*EXTRACT PROVIDED*:
>>>>>

Safta had a funny relationship with animals and creatures. She was FEARLESS when it came to bugs and insects, especially cockroaches. One time late at night, a giant, long-legged, Israeli cockroach decided to perk itself on my toiletry bag in the bathroom. I freaked, of course, and woke up my mom and sister for help. They were even more terrified than I was. We decided to wake up Safta, who slowly trudged out of her room in her nightgown, using her walker. She killed that little sh*t with her slipper with one carefully-aimed smack, and went back to sleep. On the other hand, Safta HATED rodents. Hated them with a passion. When I was four, I showed her a little wooden mouse toy I had and she almost fainted. And even though she thought they were unsanitary, she let me buy baby chicks at the pet store to keep me company all summer long when I was three, four, and five years old. I kept them in a cardboard box in the living room by the window, and they would chirp nonstop and poop all over the newspaper at the bottom of the box. Safta kept her apartment beyond spotless, so this was probably very difficult for her to watch. And then there were the stray cats. My sister and I used to sneak downstairs with leftover cottage cheese and food to feed them. Safta used to allocate food specifically for us to give to them, but warn us never to give them any of her good, usable food. More recently, Safta would Facetime with me and I would show her my three little dogs. She laughed at how many I had, and even though she never had her own dog (too dirty!) she would say hi to them and wave to them and ask how they were doing regularly. She also told me which one she thought was the cutest (Stella).

When Safta was still up and cooking and baking all the time, she used to call me within a week of when I would arrive in Israel for a visit and take my baking order. I could request homemade cheesecake, rugelach,  cookies, or whatever else I wanted, and it would be waiting for me in the fridge when I arrived. But if I didn't finish eating it, she would guilt me into eating it until it was all gone.

When I was a kid, Safta would take me to the supermarket down the street at the beginning of my visit to Israel and let me stock up on all of my favorite Israeli snacks. But again, if I didn't finish eating them, she would guilt me into eating everything until it was all gone:). As we both got older, she would give me money to go to the store alone or with my sister to buy whatever treats we wanted. I did this when I was there in August, and got extremely nauseous from eating an enormous bag of Bisli.

<<<<<

List the three baked goods that the text about Safta names as things the writer could request before a visit to Israel.

*ENTRIES SUPPLIED*:

>>>>>

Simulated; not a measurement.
{"material": "amorphous Ge₄₉Se₄₀Te₁₁", "nominal_atomic_percent": {"Ge": 49.0, "Se": 40.0, "Te": 11.0}, "how_its_cells_were_made": "A learned potential (a NEP) cooled 6 melts of about 100 atoms (starting temperature 1200 K) at 0.7 K/ps, under 0.3 GPa, and another, PET-MAD, annealed them. VASP, in r²SCAN+rVV10 without spin, then relaxed each glass's atoms and volume at 0 K. The melts were cooled under a load, which was chosen to bring six trial glasses near their measured densities. So fast a quench leaves more disorder than a real glass has, and the composition may really crystallise or unmix.", "cell": "Number 5 of 6. One cell's values scatter about the glass's.", "atoms_in_the_cell": {"Ge": 49, "Se": 40, "Te": 11}, "structure": {"method": "A learned potential's quench, last relaxed in r²SCAN+rVV10 by our DFT code.", "cubic_cell_side_angstrom": 13.987, "positions_angstrom": {"Ge": [[9.94, 9.05, 11.67], [10.49, 5.89, 1.59], [8.67, 13.82, 6.53], [3.54, 1.83, 7.51], [1.46, 11.9, 1.56], [2.03, 8.12, 8.13], [4.11, 12.54, 7.78], [1.35, 3.38, 5.81], [0.44, 0.98, 10.85], [8.78, 10.32, 4.28], [7.32, 6.37, 8.95], [13.21, 8.88, 4.17], [7.87, 7.97, 3.78], [7.76, 1.33, 0.88], [4.43, 13.92, 0.97], [11.92, 12.35, 8.24], [13.25, 6.67, 13.61], [13.6, 9.37, 0.04], [7.27, 4.53, 4.66], [6.24, 2.22, 11.04], [11.99, 1.2, 5.08], [9.14, 0.47, 9.13], [4.53, 4.14, 1.25], [2.8, 2.29, 0.16], [12.07, 12.22, 2.31], [5.79, 8.57, 0.12], [7.07, 4.72, 2.15], [12.78, 8.94, 8.91], [4.96, 6.88, 6.06], [12.36, 1.91, 7.71], [1.78, 11.43, 10.49], [0.7, 5.86, 3.13], [3.48, 9.73, 13.59], [4.07, 8.44, 9.73], [11.05, 3.78, 5.03], [5.1, 5.62, 12.19], [4.04, 2.71, 9.95], [12.57, 4.3, 10.86], [0.72, 3.69, 13.48], [5.12, 12.26, 4.24], [10.55, 8.96, 7.84], [7.05, 13.98, 4.35], [9.63, 11.16, 8.45], [8.45, 13.21, 11.2], [8.58, 4.24, 7.67], [0.05, 2.15, 2.72], [6.33, 12.19, 1.23], [9.71, 10.82, 13.63], [10.22, 10.56, 2.12]], "Se": [[0.59, 5.49, 11.81], [12.22, 9.94, 11.01], [5.5, 7.36, 3.8], [2.58, 7.05, 6.03], [2.15, 13.84, 8.09], [3.28, 13.28, 3.11], [6.48, 7.51, 11.87], [2.82, 1.45, 11.72], [5.61, 0.36, 7.47], [7.79, 11.58, 7.01], [11.12, 4.09, 7.61], [13.97, 6.9, 8.68], [9.93, 13.19, 13.06], [0.48, 1.05, 5.04], [1.05, 0.75, 0.92], [4.21, 11.07, 9.73], [12.92, 2.33, 12.5], [6.34, 8.19, 7.51], [6.36, 3.7, 12.98], [3.65, 6.17, 13.97], [11.92, 8.73, 1.98], [9.67, 7.11, 9.12], [8.31, 13.18, 2.28], [8.33, 10.86, 10.46], [3.97, 5.13, 10.15], [11.52, 0.45, 9.64], [11.7, 0.6, 2.57], [6.2, 13.93, 11.78], [4.1, 10.98, 6.0], [3.02, 12.09, 13.38], [8.24, 2.61, 5.8], [10.83, 9.19, 5.45], [5.48, 4.58, 6.32], [7.14, 10.76, 13.44], [13.11, 11.94, 0.15], [13.41, 4.92, 5.12], [5.79, 10.46, 2.78], [13.28, 4.7, 1.28], [11.06, 13.02, 5.93], [8.17, 7.0, 1.54]], "Te": [[13.84, 11.5, 4.09], [10.75, 6.09, 12.86], [1.9, 9.08, 1.66], [1.96, 8.87, 11.55], [0.45, 3.04, 9.01], [0.7, 10.48, 7.92], [2.5, 3.82, 3.25], [9.36, 3.31, 1.96], [5.79, 1.8, 2.79], [9.17, 6.24, 5.28], [8.66, 2.89, 10.18]]}}, "density": {"method": "The volume that VASP's r²SCAN+rVV10 gave after the learned potential's quench.", "known_error": "It was about 4% under the measured density in 32 chalcogenide glasses and films.", "g_per_cm3": 4.93}, "thermal_conductivity": {"method": "Calculated by the harmonic theory of Allen and Feldman, in r²SCAN+rVV10 without spin, by our plane-wave PAW DFT code. That relaxed the cell's atoms again at its volume, to 0.003 eV/Å, and found its force constants by perturbation theory, at 300 eV and Γ. They were interpolated to 4×4×4 wavevectors, with the long-ranged forces of the Born charges. A mode's diffusivity sums its couplings to the others by the heat flux, and we gave that sum's delta function a Gaussian's standard deviation of 0.39 meV, which is four spacings of the lower half of the modes. The modes have Bose–Einstein statistics, and the structure is frozen at every temperature. Anharmonicity, the long free paths of sound waves, any electrons' heat and a film's interfaces are left out.", "known_error": "It usually reads low, and it failed its check on changes. For about 35 chalcogenide glasses and films at room temperature, it gave a median of about 0.75 of the measured value, and 0.6 to 1.15 for eight in ten. Most bulk selenides read about 0.7, as did Ge₂Sb₂Te₅, the best-measured film, while one laboratory's films and two Te-rich glasses mostly read high. It followed the changes among bulk Ge–Ga–Se glasses, but among like tellurides it did worse than assuming none. Other temperatures are unchecked, and many such glasses soften or crystallise below 600 K.", "at_300_k_w_per_m_k": 0.194, "along_x_y_and_z_at_300_k_w_per_m_k": [0.199, 0.183, 0.201], "by_temperature_w_per_m_k": {"100 K": 0.173, "150 K": 0.185, "200 K": 0.191, "250 K": 0.193, "300 K": 0.194, "400 K": 0.196, "500 K": 0.197, "600 K": 0.197}}, "dielectric_response": {"method": "Perturbation theory in r²SCAN+rVV10 by our DFT code, on one shifted k-point, with the ions' part from the harmonic modes at Γ. One soft mode can dominate that part in a cell.", "known_error": "These weren't checked against measurements, and defect levels in a quenched cell's gap can inflate them. In 99 chalcogenide cells the electronic constant was a median 6% above that of a method in VASP, and the static one 9%. In this cell, the program warned that the k-points may be too few for this response.", "electronic_dielectric_constant": 13.7, "static_dielectric_constant": 30.7, "mean_born_charges_e": {"Ge": 2.3, "Se": -2.22, "Te": -2.17}}, "run_times": ["r²SCAN+rVV10 relaxation, perturbation theory with a field and Allen–Feldman sums in our DFT code (100 atoms): 912 s on 16 vCPUs (AMD EPYC)."]}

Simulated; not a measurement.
{"formula": "Mg7Bi3N2", "space_group": "Cmmm", "property": "optical response and colour of a metal", "method": {"name": "r²SCAN+rVV10", "program": "dft", "known_error": "In our tests on 21 metals, its reflectance near 633 nm missed the measured one by 4 percentage points in the median, but by 19 to 28 in copper, TiN and AuAl₂, and in an earlier test by 38 in VN."}, "notes": ["The spectrum is that of independent particles, without local fields or spin–orbit coupling. The free electrons' damping isn't calculated, but taken as 0.1 eV. The transitions between bands are smeared by 0.1 eV, and their lifetimes, which would smooth peaks and dips, are left out.", "A reflectance is a flat surface's at normal incidence, and the colour is that of its mirror reflection in daylight. They and ε are means over polarisations. The film is free-standing and has that mean ε, and the sunlight is AM1.5G. The sphere is far smaller than the wavelength, and a value for a range is a mean over photon energy.", "Local fields would change ε most for light polarised perpendicular to its layers.", "The lowest plasmon is taken as the first energy at which ε₁ rises through zero with an ε₂ under 2, or under 5 if that zero is sharp. The strongest peak of energy loss can lie far higher. Over 8 eV ε₁ often grazes zero, so the plasmon can be many eV wide, and another zero could have counted. Its energy hasn't been tested against measurement."], "values": {"unscreened_plasma_energy_of_free_electrons_eV": 3.21, "least_unscreened_plasma_energy_over_polarisations_eV": 3.05, "polarisation_of_plasmon_and_onset": "none, as they are those of the mean ε", "lowest_plasmon_eV": 13.93, "interband_onset_eV": null, "reflectance_percent": {"450 nm": 38, "550 nm": 38, "633 nm": 31, "650 nm": 31}, "permittivity_at_633_nm": {"ε1": 11, "ε2": 5.1}, "interband_ε2": {"0.5 eV": 9.4, "0.75 eV": 7.2, "1 eV": 5.7, "1.25 eV": 3.8, "1.5 eV": 3.8, "2 eV": 5.1, "3 eV": 12, "5 eV": 8.9}, "colour_CIELAB": {"L*": 67, "a*": -7, "b*": -3, "C*": 7}, "sunlight_absorbed_by_an_opaque_piece_percent": 63, "daylight_through_a_10_nm_film_percent": 41, "width_of_hyperbolic_range_eV": 0.0, "absorption_of_a_small_sphere_in_water_um2_per_um3": {"400 to 700 nm": 7.8, "700 to 1350 nm": 7.5}, "mean_interband_ε2_from_800_to_2500_nm": 5.6}, "structure": {"cell": {"a": 4.321, "b": 24.914, "c": 4.322}, "sites": [["Mg", "2a", 0, 0, 0], ["Mg", "4i", 0, 0.1736, 0], ["Mg", "4i", 0, 0.4107, 0], ["Mg", "4j", 0, 0.09, 0.5], ["Bi", "2c", 0.5, 0, 0.5], ["Bi", "4j", 0, 0.3126, 0.5], ["N", "4i", 0, 0.0877, 0]], "relaxed_in": "r²SCAN+rVV10", "starting_structure": "a calculated one from the Alexandria database"}, "ground_state": {"method": "r²SCAN+rVV10", "program": "dft", "energy_above_hull_meV_per_atom": 82, "magnetic_order": "none"}, "notes_on_the_results": {"notes": ["The free electrons' plasma energy is 3.21 eV (3.3 along a, 3.3 along b and 3.1 along c). The mean ε₁ first rises through zero at 1.05 eV, but with an ε₂ of 6.2 that is too damped to count as a plasmon. The lowest zero that is sharp, or has little loss, is the plasmon at 13.93 eV.", "Up to 8 eV, the mean ε₂ of the transitions between bands has a local peak of 18 at 3.4 eV. It is already over 1 at 0.3 eV, the lowest energy that is looked at, so no onset is given. A clear window, in which it stays under 1 just above the plasmon, is looked for only where the plasmon lies under 5 eV.", "At 633 nm, depending on the polarisation, it reflects 30% along a, 29% along b and 35% along c, a contrast of 5 points by the unrounded values.", "Between 0.5 and 5 eV, a small sphere of it in water absorbs with its most prominent peak at 0.80 eV, where its cross-section for each volume is 11 μm² per μm³ and ε is −2.6 + 4.0i for the polarisation that absorbs most. By 5 eV that cross-section has risen further, to 57. The sphere's plasmon needs ε₁ near −3.5 and a small ε₂.", "From 3.53 eV to 4.14 eV, ε₁ is negative for one polarisation and positive for another, and that is the widest of several such stretches. But to count as hyperbolic it has to be larger in size than ε₂ in both, and no such range is 0.05 eV wide. Within that stretch it comes nearest at 3.80 eV, where ε is 0.43 + 16i along a, −1.1 + 12i along b and 2.0 + 16i along c.", "The remaining notes are on the crystal's structure and ground state.", "Spin–orbit coupling takes the ground state's density of states at the Fermi level from 0.31 to 0.23 per eV per atom."]}, "run_times": {"this_property": ["r²SCAN+rVV10 single point with independent-particle optics (12 atoms, 280 k-points, 131 bands, k·p interpolation between the k-points): 47 s on 16 vCPUs (AMD EPYC)."]}}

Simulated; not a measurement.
{"fragment": "SiH2I", "formula": "SiH2I", "face": "MnP-type RhSi(011)", "about": "Part of a network of reactions for the thermal atomic layer deposition of RhSi on itself. The slab was cut from the crystal at rev-vdW-DF2's lattice (a = 5.570, b = 3.107, c = 6.393 Å), and is 7.0 Å thick, with its lowest 50% of atoms held and Si outermost. In rev-vdW-DF2 it had the lowest surface energy of 38 endings of 9 low-index faces that aren't polar, each in its smallest cell, at chemical potentials midway between those of the film's equilibria with its two neighbouring solids. In rev-vdW-DF2's tests of this slab with Cl, CO and an adatom, a finer k-mesh than the energies' moved an energy of adsorption by up to 0.02 eV (1.2%), and more held layers by 0.05 eV (3.8%), where the percentages are of those energies' mean size. The film is taken to be this form of the crystal, though it may grow in another, or be amorphous.", "method": "Plane-wave PAW DFT. rev-vdW-DF2 made the structures and vibrations, from starts that learned potentials proposed, and r²SCAN+rVV10, optB88-vdW and RPBE are single points on those structures. optB88-vdW is close kin to rev-vdW-DF2, so their agreement shows little, and RPBE has no dispersion, so it binds large fragments too weakly. A star marks what is adsorbed. Each fragment is alone in its cell on a clean face, where a film that grows is crowded and rough. Energies are electronic, with no zero-point energy unless they say so. The slab is Rh48Si48, with its lowest 48 atoms held, in a cell of 1.58 nm² by 22.5 Å, with a dipole correction. Its k-mesh is 2×2 shifted for structures and 2×2 shifted for energies, which are extrapolated from a Gaussian smearing of 0.2 eV. Each energy had a search for lower electronic states. rev-vdW-DF2's also tested for a magnet, and the other methods have spin only where it found one. Free molecules and solids were relaxed in rev-vdW-DF2 too, in cells and meshes of their own, and each method has one cutoff for them and the slab. Atoms count as bonded within 1.22 times the sum of their covalent radii plus 0.1 Å, and hollows of different stacking aren't told apart.", "search": "The learned potential PET-MAD relaxed 40 starts, which were made by docking it at random sites. It then tried 16 changes to the lowest. Another learned potential relaxed 96 more starts. DFT relaxed 5 of the proposed structures.", "known_errors": ["Against 9 binding energies of H, O and small molecules on Ru, Rh and Ir, derived from measurements, the mean absolute error was 0.33 eV (29% of the mean size) in rev-vdW-DF2, 0.49 (43%) in r²SCAN+rVV10, 0.33 (29%) in optB88-vdW and 0.29 (25%) in RPBE. In rev-vdW-DF2, all of them were too strong. RPBE's error is mostly that of NH₃ and two alkanes, which it binds too weakly or not at all. In rev-vdW-DF2, 7 differences between them of over 0.2 eV (0.61 on average) were 25% off, and 100% had the right sign. So rev-vdW-DF2 missed our pass mark (0.2 eV and 25%, with differences under 50% off and 85% right in sign). Trends between faces are barely tested. No measured case had a halogen, a precursor or a large ligand, or was on Mo or a compound.", "A random 75 early fragments were searched again, about three times as hard and from another seed. In rev-vdW-DF2 that found a state over 0.1 eV lower (3% of a mean formation energy) in 6 of them, by at most 0.8 eV. The larger ones among them had had about 50 to 65 starts on PET-MAD, where later ones have 112."], "first_starts_that_became_something_else_on_PET-MAD": {"SiH2* + I*": 3, "SiHI* + H*": 2, "SiH* + H* + I*": 1}, "formation_energy_eV": {"reaction": "SiH4(g) + HI(g) → SiH2I* + 1.5 H2(g)", "rev-vdW-DF2": -2.32, "r²SCAN+rVV10": -2.48, "optB88-vdW": -2.23, "RPBE": -1.46, "range": "1.02 eV, 48% of their mean size (0.25 eV without RPBE)", "signs": "agree"}, "in_rev-vdW-DF2": {"bonded": "Si to 2 Rh; H to 1 Rh; I to 1 Si", "bonds_to_the_slab_Å": {"Si1–Rh(s)": [2.31, 2.44], "H2–Rh(s)": [1.88], "I4–Si(s)": [2.77]}, "own_bonds_Å": {"Si1–H2": 1.61, "Si1–H3": 1.49, "Si1–I4": 2.64}, "bader_charge_e": 0.22, "bader_charges_e": {"Si1": 1.75, "H2": -0.52, "H3": -0.63, "I4": -0.39}, "work_function_eV": {"clean": 4.84, "with_it": 4.65}, "d_band_centre_of_the_bonded_atoms_when_clean_eV": -2.06, "largest_move_of_a_slab_atom_Å": 0.23, "wavenumbers_cm-1": "31 53 90 207 245 323 460 646 691 969 1566 2140", "poses_and_their_eV_above_it_on_the_structures_mesh": [["Si to 2 Rh; H to 1 Rh; I to 1 Si", 0.0], ["Si to 2 Rh; H to 1 Rh; I to 1 Rh", 0.2], ["Si to 1 Rh and 1 Si; H to 1 Si", 0.47]], "structure_Å": "Si1 0.00 0.00 1.38; H2 -1.60 0.07 1.50; H3 0.53 0.96 2.39; I4 0.16 -2.25 2.76; Rh(s) 0.94 -0.44 -0.69; Rh(s) -1.66 0.58 -0.31; Si(s) 0.70 -2.77 0.10"}, "run_times": ["a search for a fragment's poses with the learned potential PET-MAD (100 atoms): 151 s on 16 vCPUs (Intel Xeon).", "relaxations with a learned potential, and not DFT (100 atoms): 14 s on one shared H100.", "rev-vdW-DF2 relaxation of a slab, 6 runs (96 to 100 atoms): 34 to 270 s each on 16 vCPUs (AMD EPYC, Intel Xeon).", "rev-vdW-DF2 single point on a slab, with a search for lower electronic states, 3 runs (96 to 100 atoms): 20 to 242 s each on 16 vCPUs (AMD EPYC).", "r²SCAN+rVV10 single point on a slab, with a search for lower electronic states, 2 runs (96 to 100 atoms): 98 to 225 s each on 16 vCPUs (AMD EPYC, Intel Xeon).", "optB88-vdW single point on a slab, with a search for lower electronic states, 2 runs (96 to 100 atoms): 34 to 56 s each on 16 vCPUs (AMD EPYC, Intel Xeon).", "RPBE single point on a slab, with a search for lower electronic states, 2 runs (96 to 100 atoms): 19 to 28 s each on 16 vCPUs (AMD EPYC).", "rev-vdW-DF2 force constants of an adsorbate by finite differences in the DFT code (100 atoms): 500 s on 16 vCPUs (AMD EPYC)."]}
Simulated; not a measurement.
{"formula": "Ni31Si12", "space_group": "P321", "property": "relaxed structure and ground state", "method": {"name": "RPBE", "program": "dft", "in_general": "The crystal is relaxed with density functional theory in a plane-wave PAW code, using RPBE, a GGA functional, with spin. DFT starts from a learned potential's guess (PET-MAD or PET-OMat) where that lies near the starting structure, and from the starting structure too where the guess goes far. A few collinear magnetic orders are tried wherever a moment survives, and the relaxation keeps the starting symmetry unless such an order lowers it. All this is at 0 K, for perfectly ordered crystals, without zero-point energy, spin–orbit coupling, a Hubbard U or long-range dispersion forces."}, "values": {"volume_Å3_per_atom": 11.3, "density_g_per_cm3": 7.37, "formation_energy_eV_per_atom": -0.46, "band_gap_eV": 0.0, "magnetic_order": "none"}, "structure": {"cell": {"a": 6.724, "c": 12.406}, "sites": [["Ni", "1a", 0, 0, 0], ["Ni", "2c", 0, 0, 0.4031], ["Ni", "2d", "1/3", "2/3", 0.067], ["Ni", "2d", "1/3", "2/3", 0.5736], ["Ni", "6g", 0.0342, 0.3572, 0.1948], ["Ni", "6g", 0.037, 0.7022, 0.6982], ["Ni", "6g", 0.0636, 0.692, 0.904], ["Ni", "6g", 0.0817, 0.4147, 0.405], ["Si", "2c", 0, 0, 0.208], ["Si", "2d", "1/3", "2/3", 0.273], ["Si", "2d", "1/3", "2/3", 0.7751], ["Si", "3e", 0.3512, 0, 0], ["Si", "3f", 0.6815, 0, 0.5]], "relaxed_in": "RPBE", "starting_structure": "a measured one from the Crystallography Open Database", "before_relaxation": {"space_group": "P321", "cell": {"a": 6.671, "c": 12.288}, "sites": [["Ni", "1a", 0, 0, 0], ["Ni", "2c", 0, 0, 0.4049], ["Ni", "2d", "1/3", "2/3", 0.0667], ["Ni", "2d", "1/3", "2/3", 0.5717], ["Ni", "6g", 0.034, 0.358, 0.1935], ["Ni", "6g", 0.038, 0.702, 0.6983], ["Ni", "6g", 0.064, 0.691, 0.9046], ["Ni", "6g", 0.079, 0.413, 0.4036], ["Si", "2c", 0, 0, 0.213], ["Si", "2d", "1/3", "2/3", 0.274], ["Si", "2d", "1/3", "2/3", 0.775], ["Si", "3e", 0.349, 0, 0], ["Si", "3f", 0.682, 0, 0.5]]}}, "measured": ["Measured at an unlisted temperature: a = 6.671 Å and c = 12.288 Å (Frank and Schubert, Acta Crystallographica B 27, 916, 1971; COD 2106046). The relaxed volume is 2.6% larger. In the measured cell, the relaxed fractional coordinates put every atom within 0.07 Å of its measured place."], "notes_on_the_results": {"notes": ["Relaxed Ni₃₁Si₁₂: space group P321, 43 atoms in the primitive cell, 11.30 Å³ per atom, 7.37 g/cm³", "Neighbours: Ni1 has 5 Si (3 at 2.36 and 2 at 2.58 Å) and 6 Ni at 2.60 Å. Ni2 has 7 Ni (1 at 2.40, 3 at 2.48 and 3 at 2.56 Å) and 4 Si (1 at 2.42 and 3 at 2.46 Å). Ni3 has 4 Si (3 at 2.34 and 1 at 2.56 Å) and 9 Ni (3 at 2.58, 3 at 2.59 and 3 at 2.78 Å). Ni4 has 4 Si (3 at 2.47 and 1 at 2.50 Å) and 9 Ni (3 at 2.57, 3 at 2.63 and 3 at 2.69 Å). Ni5 has 4 Si at 2.27 to 2.43 Å and 8 Ni at 2.48 to 2.74 Å [anticuboctahedron]. Ni6 has 4 Si at 2.33 to 2.51 Å and 9 Ni at 2.48 to 2.85 Å. Ni7 has 4 Si at 2.33 to 2.70 Å and 8 Ni at 2.48 to 2.78 Å. Ni8 has 3 Si (1 at 2.32, 1 at 2.35 and 1 at 2.43 Å) and 10 Ni at 2.54 to 2.93 Å. Si1 has 11 Ni at 2.30 to 2.70 Å. Si2 has 10 Ni at 2.27 to 2.56 Å. Si3 and Si5 have 10 Ni at 2.32 to 2.50 Å. Si4 has 9 Ni at 2.33 to 2.43 Å. The shortest Si–Si distance is 3.50 Å.", "Formation energy: −0.460 eV per atom, from ferromagnetic fcc Ni (space group Fm-3m) and Si (space group Fd-3m).", "Magnetism: no moments. No lower state came from starting with parallel or opposed spins.", "Band gap (RPBE): none, so it is a metal. The density of states at the Fermi level, averaged over about 0.1 eV, is 0.64 per eV per atom."]}, "run_times": {"this_calculation": ["The learned potential PET-OMat, first guess at the structure, which DFT may not use (43 atoms): 7 s on 4 vCPUs (AMD EPYC).", "RPBE single point, 3 runs (43 atoms): from 30 s (72 k-points, light settings) to 90 s (36 k-points, spin-polarised) on 4 vCPUs (Intel Xeon), summing to 2.5 min.", "RPBE single point, 14 runs: from 27 s to 2.3 min (both of those: 43 atoms, 81 k-points, spin-polarised, light settings) on 16 vCPUs, summing to 17 min.", "RPBE relaxation (43 atoms, 108 k-points, 6 steps): 3.2 min on 16 vCPUs (Intel Xeon).", "RPBE single point with band energies (43 atoms, 144 k-points, bands at 69 k-points): 1.9 min on 16 vCPUs (AMD EPYC).", "Together these used 6.0 vCPU-hours."]}}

<<<<<

*ANSWER BOX*: The three baked goods are homemade cheesecake, rugelach, and cookies.